09-21-2005, 09:22 PM
Wow, here is an study I found to be rather interesting. After reading about this study I don't understand why the NMFS can't get better available science. This study was avail to me on the internet. It truly contradicts many of the figures that the NMFS is claiming as "best availiable science". We need these guys to do an economic impact study for grouper fishing. I understand these figures are for a cost analysis and not fisheries managment figures, but to read them and imagine what the "use value" of grouper fishing gulf wide would be is astounding.

Economic Impact and Recreational Value of Artificial Reefs in Northwest Florida

Fred Bell. Florida State University, Department of Economics, Tallahassee, FL 32306. Phone: 850/644-7092. Email: fwbell@garnet.acns.fsu.edu

Wednesday: 3:20-3:40

Artificial reefs provide a valuable aid in recreational fishing and diving.

However, there have been few studies of the economic impact of artificial reefs on coastal communities and the added recreational value provided to anglers and divers who use artificial reefs. This study was funded by the florida department of envirnomental protection to ascertain what the economic benefits are compared to the cost of deploying artificial reefs in northwest Florida.

The area of study included bay; Walton; Okaloosa; Santa Rosa and Escambia counties in Florida. Users of artificial reefs were divided into visitors and local residents for these counties. For the five county area. It was found that in 1998 visitors spent over $357 million on such items as bait; charter boat fees and lodgings that were directly related to the use of artificial reefs. Residents of these counties spent over $57 million during

This same time period for a combined economic impact of over $415 million. This combined impact supported nearly $84 million in wages and salaries and 8,163 jobs associated with the use of artificial reefs. The deployment of Artificial reefs was associated with a considerable injection of money into the local economies by visitors plus residents. Indirect impacts by visitors were not considered in this study, but would added to the overall economic importance of artificial reefs.

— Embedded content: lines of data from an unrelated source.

| formula | symmetry | case | functional | remark | result |
|---|---|---|---|---|---|
| Fe in Ir at 600 K | - | - | ML-r²SCAN | - | Gibbs energy of GB segregation -0.16 eV |
| tetragonal In<sub>2</sub>SiSe | I-42d | In-site vacancy (VIn) | ML-HSE06 | further charges may be stable | charge-state transition level (1+/0) referenced to the VBM 0.51 eV |
| 2L-SrMgP<sub>2</sub>S<sub>6</sub> | - | - | ML-r2SCAN+rVV10 | this method failed a lab check | interfacial work of separation 0.227 J m⁻² |
| monoclinic Mg<sub>2</sub>Sn<sub>2</sub>As<sub>3</sub>P | C2 | - | ML-r2SCAN+rVV10 | - | Tr(κ<sub>L</sub>)/3 of the isotopically pure material at 300 K (BTE, r2SCAN functional) 12.6 W/m·K |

Neural-network predictions for possibly hypothetical materials:

We ran ML-r2SCAN+rVV10 on a bilayer of HfNBr (remark: this method failed a lab check) and found that its interfacial work of separation is 0.254 J m⁻². We ran ML-r2SCAN+rVV10 on a bilayer of ClSe2 (remark: this method failed a lab check) and found that its interfacial work of separation is 0.253 J m⁻². We ran ML-r2SCAN+rVV10 on bilayer ReAg2I6 (remark: this method failed a lab check) and found that its interfacial work of separation is 0.245 J m⁻². We ran ML-r2SCAN+rVV10 on bilayer Mn2Te5 (remark: this method failed a lab check) and found that its interfacial work of separation is 0.466 J m⁻².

The use of artificial reefs for fishing and diving enhances the value of the recreational experience. This is called "use value" by economists and measures the added output of the services provided by the recreational aid called an artificial reef. Although this "use value" is not directly measured by the market, three well know techniques were employed to estimate "use value". These techniques are the (1) turnbull; (2) dichotomous choice and (3) travel cost method. Using survey data of anglers and divers, it was found that the artificial reef system off the five counties under study added over $31 million annually to the recreational experience. Since this "use value" is an economic benefit that flows to anglers and divers over time, its asset(capitalized value) at 3% is nearly $1.2 billion. From 1978 to 1998, the state and local governments have invested about $5 million in artificial reefs off the study area. Thus, the economic implication are immense. In this study, the investment in artificial reefs created a recreational asset 240 times the initial investment.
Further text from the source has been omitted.